Monday, June 9, 2008

English, British, hmm...

Scotland feels completely different as soon as you step off the bus. Even before, actually. I don’t know what it is. Actually, it’s probably more similar to Wales in terms of pace of life, how GREEN everything is, the hilly landscape with sheep dotted all across. The further north you go, the more lush, fairy-tale it transforms into.

I arrived in Inverness on schedule and spent the day walking with Simon. We went down to the Ness Islands, walked along the canal, and did a big loop back to the city. We then lounged on the lawn of Inverness Castle…great pub stop at the top of the canal as well. Lovely lad with lots of great travel stories as well, and a true example of Scottish friendliness, good humor, generosity and openness.

So let’s see, I’d probably like to write about what I think about the UK, England, British.

Well, first off, I now (think) I have a more clear understanding of what these terms mean. The countries of Scotland, England, and Wales form Great Britain. Throw in Northern Island and you’ve got the United Kingdom.

I didn’t realize that there was this big discrepancy between what English and British meant, until I went out for a drink with Sham and his sister Kaya the other night in South Kensington. Sham identifies himself as English; Kaya herself as British. Kaya associates the term English as a racial word, and British is more the general composite, of how Asians have integrated and created a distinct culture that is essentially non-English. Sham continued to say that he was English because he was born and raised in England, and things from England that are essentially English, such as football and drinking, are very much a part of him. Anyway, this got me thinking as I was trying to find the equivalent terminology for people in the United States. Would “American” be the same as “English” and if so, what would be the term for “British”? Kaya claimed that she thought “American” WAS the term for British, and pointed out that all the time people call themselves Japanese-American or Italian-American or whatever. I don’t really know what conclusions I drew but it was an interesting conversation.
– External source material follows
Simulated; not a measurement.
{"formula": "PdAsO4", "space_group": "Cm", "property": "electronic permittivity and Born charges", "method": {"name": "HSE06 perturbation theory, with the ions held, on the structure from r²SCAN, in its magnetic order", "program": "dft", "known_error": "In our tests of HSE06 on 15 magnetic insulators, beside four in which it gave no value or didn't finish, the electronic permittivity was typically 6% from the measured one, and no crystal's mean error was much over 10%, except in two compounds of Eu, whose values were 20 and 51% too high, but no tested crystal had a moment on a 4d or 5d metal."}, "notes": ["HSE06, or a U, can also open a gap in a crystal that is really a metal, and an insulator's response then doesn't apply to it.", "The indices and the reflectance, at normal incidence, hold well below the gap and above the vibrations, and the polarisability is by Clausius and Mossotti's relation. A single permittivity is a mean over directions, and the single index and the reflectance follow from the mean electronic permittivity. The principal indices are listed lowest first, and the birefringence is their spread.", "Tensors have x along a and y in the plane of a and b, and a Born tensor is that of the atom at its site's listed position, with a row for each direction of the field. An element's sites are numbered in the structure's order.", "The structure's stability wasn't tested in HSE06.", "The remaining notes are on the crystal's structure and ground state.", "Without a U, r²SCAN can turn an insulating oxide or halide with moments into a metal.", "r²SCAN can give a metal moments that are too large, or that the real one lacks, and can choose the wrong order."], "caution": "Some of these results are doubtful; see the notes after them.", "structure": {"cell": {"a": 8.878, "b": 6.416, "c": 5.896, "beta": 128.17}, "sites": [["Pd", "2a", 0, 0, 0], ["Pd", "2a", 0.4943, 0, 0.2449], ["As", "2a", 0.0525, 0, 0.542], ["As", "2a", 0.5106, 0, 0.7398], ["O", "2a", 0.3038, 0, 0.7757], ["O", "2a", 0.3306, 0, 0.3609], ["O", "2a", 0.6542, 0, 0.1125], ["O", "2a", 0.6892, 0, 0.6889], ["O", "4b", 0.0052, 0.186, 0.7249], ["O", "4b", 0.4981, 0.3169, 0.2683]], "relaxed_in": "r²SCAN", "starting_structure": "a calculated one from the Open Quantum Materials Database"}, "values": {"electronic_permittivity": 7.19, "refractive_index": 2.68, "principal_refractive_indices": [2.412, 2.601, 2.996], "birefringence": 0.584, "reflectance_below_the_gap": 0.209, "electronic_polarisability_Å3_per_formula_unit": 10.6, "electronic_permittivity_tensor": [[6.76, 0, 0.01], [0, 5.82, 0], [0.01, 0, 8.98]], "born_charges_e": [{"site": "Pd1", "mean": 2.87, "tensor": [[3.18, 0, -0.35], [0, 1.16, 0], [-1.04, 0, 4.28]]}, {"site": "Pd2", "mean": 2.48, "tensor": [[2.47, 0, -1.5], [0, 3.26, 0], [-0.99, 0, 1.71]]}, {"site": "As1", "mean": 4.71, "tensor": [[5.48, 0, -0.76], [0, 3.47, 0], [-0.4, 0, 5.19]]}, {"site": "As2", "mean": 5.26, "tensor": [[4.87, 0, -2.03], [0, 6.45, 0], [-0.22, 0, 4.47]]}, {"site": "O1", "mean": -2.19, "tensor": [[-2.84, 0, -0.28], [0, -1.05, 0], [-0.46, 0, -2.67]]}, {"site": "O2", "mean": -2.07, "tensor": [[-2.47, 0, -0.01], [0, -1.0, 0], [0.23, 0, -2.75]]}, {"site": "O3", "mean": -1.78, "tensor": [[-2.36, 0, 0.87], [0, -1.1, 0], [0.61, 0, -1.86]]}, {"site": "O4", "mean": -1.49, "tensor": [[-2.31, 0, 1.06], [0, -1.12, 0], [-0.71, 0, -1.04]]}, {"site": "O5", "mean": -2.15, "tensor": [[-1.86, -0.21, 0.97], [0.13, -2.71, -0.01], [0.94, 0.66, -1.88]]}, {"site": "O6", "mean": -1.75, "tensor": [[-1.15, 0.04, 0.54], [-0.21, -2.31, 0.01], [0.55, 0.92, -1.79]]}]}, "ground_state": {"method": "r²SCAN", "program": "dft", "energy_above_hull_meV_per_atom": 90, "magnetic_order": "antiferromagnetic"}, "notes_on_the_results": {"notes": ["The crystal has no gap in r²SCAN, and a separate run found one of 1.23 eV in HSE06.", "Where the gap without exact exchange is narrow or closed, as it is here, HSE06's electronic permittivity can be far off.", "The remaining notes are on the crystal's structure and ground state.", "The crystal's relaxation began in space group I4_1md with 12 atoms in the primitive cell, and didn't keep that symmetry.", "Against the structure on which the magnetic orders were first compared, the lowest one's relaxation strains the crystal by up to 8.5% and shifts atoms by up to 0.32 Å."]}, "run_times": {"this_property": ["HSE06 single point (24 atoms, 36 k-points, spin-polarised): 84 s on 16 vCPUs (Intel Xeon).", "HSE06 DFPT permittivity and Born charges with their ground state (24 atoms, 36 k-points, further k-points of its own for the field's response, spin-polarised): 28 min on 32 vCPUs (Intel Xeon).", "Together these used 15 vCPU-hours."]}}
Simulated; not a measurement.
{"formula": "TaSe2", "space_group": "C2/m", "property": "refractive index and optical absorption", "method": {"name": "r²SCAN+rVV10 by independent particles, moved to HSE06's gap, without excitons, local fields, phonons or spin–orbit coupling", "program": "dft", "known_error": "In our tests on 54 crystals with direct gaps over 1.2 eV, it missed the refractive index measured below the gap by 3% on average, while Abbe numbers were about a quarter too high, and absorption near the edge was often only half the measured."}, "notes": ["Local fields would lower the index and the absorption most for light polarised perpendicular to its layers. In our tests on four layered semiconductors, that index less the one within the layers was 0.2 to 0.6 too high, so a large birefringence may be half the real one, and a small one many times too small or of the wrong sign.", "Coordinates of k are in the reciprocal axes of the conventional cell."], "caution": "The crystal's structure or ground state is in some doubt; see the notes after the results.", "structure": {"cell": {"a": 12.292, "b": 3.403, "c": 6.768, "beta": 110.12}, "sites": [["Ta", "4i", 0.1224, 0, 0.0529], ["Se", "4i", 0.216, 0, 0.7544], ["Se", "4i", 0.4759, 0, 0.7588]], "relaxed_in": "r²SCAN+rVV10", "starting_structure": "a calculated one from the Alexandria database"}, "values": {"refractive_index_at_long_wavelengths": 3.77, "electronic_permittivity": 14.2, "refractive_index_at_589_nm": 4.11, "refractive_index_at_589_nm_by_polarisation": {"nearly perpendicular to the ab plane": 2.94, "along b": 4.51, "at 6° from a": 4.77}, "birefringence_at_long_wavelengths": 1.383, "birefringence_at_589_nm": 1.831, "abbe_number": null, "onset_of_direct_absorption_at_1_per_μm_eV": 0.83, "onset_above_band_gap_eV": 0.26, "onset_of_direct_absorption_at_10_per_μm_eV": 1.46, "direct_absorption_at_589_nm_per_μm": 45, "efficiency_of_an_ideal_solar_cell_0.5_μm_thick_by_direct_absorption_percent": 14.7}, "ground_state": {"method": "r²SCAN+rVV10", "program": "dft", "energy_above_hull_meV_per_atom": 56, "magnetic_order": "none"}, "notes_on_the_results": {"notes": ["Every transition is moved up by 0.36 eV, which makes the least direct gap 0.83 eV, as in HSE06. The band gap in HSE06 is 0.57 eV, and without phonons nothing is absorbed between the two.", "The transition across r²SCAN+rVV10's least direct gap, at a point near k = (1, 0.33, −0.5), is weak: its Kane energy 2|p|²/m is 0.52 eV, as a mean over polarisations. The first transition at that point whose mean Kane energy is 1 eV or more lies 2.21 eV higher.", "Some polarisation reaches 1 per μm at 0.83 eV, and at 1.18 eV all of them do, a spread of 0.35 eV. The first polarisation lies at 32° from a and the last along c, 77° apart.", "Up to 8 eV, the mean ε₂, smoothed by 0.1 eV, has peaks of 14 at 2.1 eV, 10 at 3.3 eV and 11 at 5.5 eV.", "Light of 589 nm lies above the direct gap, so the index there is the real part of a complex one, which we haven't tested and which can change fast with the wavelength. The mean index doesn't rise from 656 nm to 486, where it is 4.42 and 3.25, so it has no Abbe number.", "Sunlight (AM1.5G) offers 63.6 mA/cm² above the band gap of 0.57 eV, of which a film 500 nm thick on a mirror, with no reflection at its front, absorbs 52.7 by direct transitions. With only the radiative loss of a perfect absorber with that gap, a film's efficiency would be 14.7%.", "The onsets share the error of HSE06's gap. In our tests on 27 semiconductors to which it gave under 1 eV, HSE06 missed the measured gap by 0.2 eV on average.", "The remaining notes are on the crystal's structure and ground state.", "The crystal lies 56 meV per atom above another structure of this formula, a measured one (COD 2310532) in space group P6_3/mmc.", "In r²SCAN+rVV10, a gap as narrow as this crystal's is often half the real one, or less."]}, "run_times": {"this_property": ["HSE06 single point with band energies, 2 runs (6 atoms, 108 k-points): 21 s (bands at 10 k-points) and 24 s (bands at 7 k-points) on 16 vCPUs (Intel Xeon).", "HSE06 single point (6 atoms, 108 k-points): 9 s on 16 vCPUs (AMD EPYC).", "r²SCAN+rVV10 single point with independent-particle optics (6 atoms, 240 k-points, 120-point k-mesh for the optics, 81 bands, k·p interpolation between the k-points): 23 s on 4 vCPUs (AMD EPYC).", "r²SCAN+rVV10 single point with independent-particle optics (6 atoms, 240 k-points, 1 k-point for the optics, 19 empty bands): 13 s on 4 vCPUs (AMD EPYC).", "Together these used 17 vCPU-minutes."]}}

The next day, I mentioned to John that this had come up and how the person who I had called English had been quite offended. What he said was also interesting, because he said it had to do with people’s perceptions. Previously, the English had a superiority complex, and being English meant being wealthier, and often times more educated and cosmopolitan. However, now there is a big push to emphasize the identity of Great Britain rather than England on its own, so it’s become politically incorrect to say you’re English. By claiming you’re English, people may perceive you to be discriminatory against the fellow UK nations. A complicated mess, if you ask me.

I don’t mean to sound whiny, but the public transport in the UK has shocked me. Yes, I realize that I’ve been living in Japan for the past few years and most people wouldn’t deny that Japan has either the best or one of the best public transport systems in the world. But had I forgotten, or did I previously not care, about shoddy transport? Maybe it’s because as my profession has required extensive time on public transport, I notice and appreciate the good systems. In any case, London was a shocker. Without an “oyster” card, which is an electronic refillable card, much like the Suica or Pasmo in Japan, a single ride on the tube costs 4 pounds – that’s 8 USD or 800 yen! That’s insane!

But it’s not even the price that irritated me. The quality was pretty abysmal. I often waited more than 10 minutes for a train, they were dirty, and the stations were dirty as well. I can think of so many places with better public transport: Paris, New York, Washington, DC, Sao Paulo, Buenos Aires, Mexico City, Madrid, Amsterdam, well, wait, let me put it this way – I don't know of any other city where you would pay as much for the low quality.

And weather…oh the famous British weather. I guess I had forgotten about how much weather affects me as well. The unpredictability, the rain, the clouds, the cold wind…it just doesn't work for me anymore. California probably ruined it for me…

1 comment:

Simon Varwell said...

Interesting points about English/British. You are right (or your friend John is right) that it has somehow become un-PC to call yourself English.

This is a real shame, and post-devolution in the UK (since about 1999), there have been so many political developments in the three smaller nations that have enhanced their identity and ability to make relevant decisions... but none in England.

I'd argue, therefore (and I am Scottish), that England has one of the most suppressed nationalities in Europe, and only when it is an independent country can it at last be "England" without any hang-ups or fear of treading on others' toes. It's the least the people of England deserve.

And I agree with your points about public transport - the UK's is shocking, and I have been to many poorer European countries who could put us to shame on this front.